Altice's growth plans in Israel could be start of period of consolidation

Mary Lennighan
By Mary Lennighan

Jan 31, 2020

via Flickr © Austin Kirk (CC BY 2.0)

via Flickr © Austin Kirk (CC BY 2.0)

  • Altice makes an offer for Partner Communications via Hot unit
  • Deal could help to ease intense price competition in Israel
  • ...where consumers have six MNOs to choose from

After months, if not years, of speculation, it appears that consolidation might be about to happen in Israel's crowded telecoms market, which should start to bring some respite for operators who are finding it difficult to do business with prices at an all-time low.

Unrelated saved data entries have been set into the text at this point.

Q: What does DFT-PBEsol give for a (0001)-oriented surface of corundum-type In2S3 (11.9 Å film)?
A: The theoretical band gap is 0.9 eV.
Experimentally, bulk In2S3 (β, I41/amd) has a band gap of 2.0 eV (direct).

Q: What does DFT-HSE06 give for a freestanding sheet of monoclinic Sb2SSeTe [No. 11] (2 layers)?
A: The theoretical band gap is 0.7 eV.

Task: estimate the DFT (LDA) result for tetragonal ordered Si0.25Ge0.75O2 [No. 115].
Answer: theoretical band gap 3.2 eV

Task: estimate the DFT-HSE06 result for CuPt-ordered In0.5Ga0.5As.
Answer: theoretical band gap 0.5 eV
As measured, In0.5Ga0.5As (alloy) has a band gap of 0.8 eV (polycrystal, 100 K, direct, n = 5e16 to 2.5e18 cm-3, photoconductivity).

Task: estimate the DFT (LDA) result for a (111) film of Mg3Lu (about 10 Å thick, with Sc for the outermost Lu).
Answer: theoretical band gap 0.0 eV

Task: estimate the DFT-PBEsol result for trigonal Ga2SiTe [No. 156].
Answer: theoretical band gap 0.0 eV

Task: estimate the DFT-PBE result for the (10-11) surface of RuIr [R-3m] (7.0 Å film).
Answer: theoretical band gap 0.0 eV

Task: estimate the PBE+D3(BJ) result for a sheet of SnSSe [C2/m] (2 layers).
Answer: theoretical band gap 0.9 eV
Experiment gives SnSSe (alloy, P-3m1) a band gap of 1.59 eV (nanostructure, diffuse reflectance).

Task: estimate the DFT-HSE06 result for cubic double perovskite Ba2ScTaO6.
Answer: theoretical band gap 4.6 eV
In experiments on it, the band gap is 4.66 eV (powder, diffuse reflectance).

Task: estimate the DFT-PBEsol result for V2CP MAX phase [P63/mmc].
Answer: theoretical band gap 0.0 eV

Q: What does DFT-PBEsol give for tetragonal HfZrTi2O8 [No. 82]?
A: The theoretical band gap is 3.2 eV.

Q: What does TPSS give for a (100)-oriented surface of orthorhombic CsCNS [No. 62] (4.1 Å film)?
A: The theoretical band gap is 4.5 eV.

Task: estimate the HSE06@PBE result for rhombohedral NaSbSSe [No. 160].
Answer: theoretical band gap 1.4 eV

Q: What does HSE06@PBE give for rhombohedral Rb4MoSe3S [No. 160] (remark: doubtful: the k-points may have missed a band edge, or a crossing of bands)?
A: The theoretical band gap is 1.4 eV.

Q: What does DFT-r2SCAN give for cubic Cu7AuAg4Sn4 [No. 215]?
A: The theoretical band gap is 0.0 eV.

Task: estimate the HSE06@PBE result for a (110)-oriented surface of cubic ZnSe (15.9 Å film).
Answer: theoretical band gap 2.6 eV
Experiment gives bulk ZnSe (cubic, F-43m) a band gap of 2.8 eV.

Task: estimate the HSEsol result for a freestanding sheet of monoclinic BiSbSe2Te [No. 12] (2 layers).
Answer: theoretical band gap 0.8 eV
As measured, bulk BiSbSe2Te (alloy, R-3m) has a band gap of 0.26 eV (5 K, onset of infrared transmittance).

Task: estimate the DFT-PBEsol result for a (010)-oriented surface of orthorhombic AlBN2 [No. 26] (20.1 Å film).
Answer: theoretical band gap 2.2 eV

Task: estimate the DFT-PBE result for a (11-20)-oriented surface of rhombohedral GaAlPSb [No. 160] (4.2 Å film).
Answer: theoretical band gap 1.7 eV

Task: estimate the DFT-r2SCAN result for tetragonal ZrGeTe [No. 129] (remark: doubtful: so small a gap may close between the k-points).
Answer: theoretical band gap 0.0 eV
Experiment gives ZrGeTe (P4/nmm) a band gap of 0 eV (tetragonal ZrSiS-type (PbFCl-type), metallic, no gap).

Q: What does PBE0 give for monoclinic Y2LaScSi4O14 [No. 5]?
A: The theoretical band gap is 7.4 eV.

Task: estimate the HSE06@PBE result for cubic ordered CaTe0.75Se0.25 [No. 221].
Answer: theoretical band gap 2.5 eV

Q: What does DFT-PBE give for a (001)-oriented surface of AuCd-type MoIr (9.7 Å film)?
A: The theoretical band gap is 0.0 eV.
Experiment gives bulk MoIr (Pmma) a band gap of 0 eV (a metal, no gap).

Task: estimate the DFT-PBEsol result for a (100)-oriented surface of monoclinic ZrTiGeSi3 [No. 5] (6.5 Å film).
Answer: theoretical band gap 0.0 eV

Q: What does DFT-HSE06 give for tetragonal Li2ZrSiO5 [No. 129]?
A: The theoretical band gap is 6.6 eV.

Task: estimate the HSE06@PBE result for a (010)-oriented surface of monoclinic ordered Ge0.5Si0.5O2 [No. 14] (4.4 Å film).
Answer: theoretical band gap 4.8 eV

Q: What does DFT-PBE give for a (001)-oriented surface of monoclinic Ir2SbAsS2 [No. 4] (5.9 Å film)?
A: The theoretical band gap is 0.4 eV.

Q: What does r2SCAN+rVV10 give for a (001)-oriented surface of rocksalt PbTe [No. 225] (13.1 Å film)?
A: The theoretical band gap is 1.4 eV.
Experimentally, bulk PbTe (Fm-3m) has a band gap of 0.32 eV (298 K).

Task: estimate the HSE06@PBE result for monoclinic Hf2S3O [No. 4].
Answer: theoretical band gap 2.3 eV

Q: What does revPBE give for tetragonal ordered In0.5Ga0.5N [No. 115]?
A: The theoretical band gap is 0.5 eV.
Measurements on In0.5Ga0.5N (alloy, wurtzite, P63mc) find a band gap of 1.75 eV (film, 295 K, optical absorption).

Q: What does DFT-HSE06 give for a (11-20)-oriented surface of trigonal Li2SnN2 [No. 164] (4.9 Å film)?
A: The theoretical band gap is 1.5 eV.

Q: What does HSE06+D3(BJ) give for trigonal ordered Al0.5In0.5N [No. 156]?
A: The theoretical band gap is 2.0 eV.
Measurements on Al0.5In0.5N (alloy, wurtzite, P63mc) find an optical gap of 2.56 eV (film, sputtered on sapphire, degenerate n-type 10^20-10^21 cm-3, Burstein-Moss shifted).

France's Altice on Wednesday confirmed that it has submitted an offer for one of Israel's big three: Partner Communications. The offer of undisclosed value is for the entirety of Partner and is made via Altice's wholly-owned Israeli business Hot.

Cable operator Hot is one of the two main providers of fixed-line services in Israel, alongside incumbent Bezeq, but Hot Mobile is a much a smaller presence on the mobile market, which features as many as six mobile network operators in addition to a handful of fairly large MVNOs, serving a population of under 10 million. Little wonder that M&A talk has been rife for some time.

Altice added the usual caveats to its offer confirmation statement, namely that there is no certainty that a transaction will emerge, but whatever the outcome, it's pretty clear that Israel cannot continue as it is. Government interventions to reduce telecoms pricing for consumers less than a decade ago led to the establishment of new operators – the most recent to market was We4G around two years ago – and you could argue worked a little too well. For operators, that is. Consumers in Israel are doubtless delighted that they can buy mobile plans with massive amounts of data for the equivalent of just a few dollars per month.

Even the government is concerned about the financial health of the telcos.

A report published by the Ministry of Communications last year showed that revenues in the mobile segment fell by 5.6% in 2018, having contracted by 4.5% the previous year. Average monthly revenue from new subscriptions fell to around 70 shekels (US$20) in the 2015-2018 period, down from ILS170 between 2006 and 2010, the report said, while ARPU dropped by 6% to ILS64 per month last year.

And prices continued to fall last year, with super-low cost offers making headlines, including a 14.90 shekels-per-month (US$4.30) plan from Hot Mobile, according to various local press outlets.

The report called for "a new balance between the level of technology competition and the level of price competition," so that mobile operators have the incentive to invest in 4G upgrades and the move to 5G.

Israel launched its 5G spectrum tender last summer, but the process is currently on ice following operator calls for delays. Rules surrounding the sale include various incentives to help operators shoulder the cost, including payment holidays and the ability to partner up with rivals to bid for frequencies; the latter point could in itself bring more stability to the market, whenever the process restarts.

But for now, the industry is waiting for the outcome of talks between Hot and Partner to see if a deal emerges. Whether or not the pair agree terms, M&A talk in Israel is unlikely to come to an end, with major player Cellcom also believed to be looking to bulk up.

There is an argument to be made for a market with a number of smaller players, rather than all the power being consolidated between two or three operators, but it's all a question of finding the right balance for each market. We don't yet know what the magic number will be in Israel, but it's almost certainly fewer than six.

As Ilanit Sherf, head of research at Psagot Securities, so eloquently put it, in a report by The Times of Israel this summer:

"Where in the world do you have a country with some 8.5 million people where there are six cellular operators competing with each other and a monthly subscription price close to the cost of a falafel?"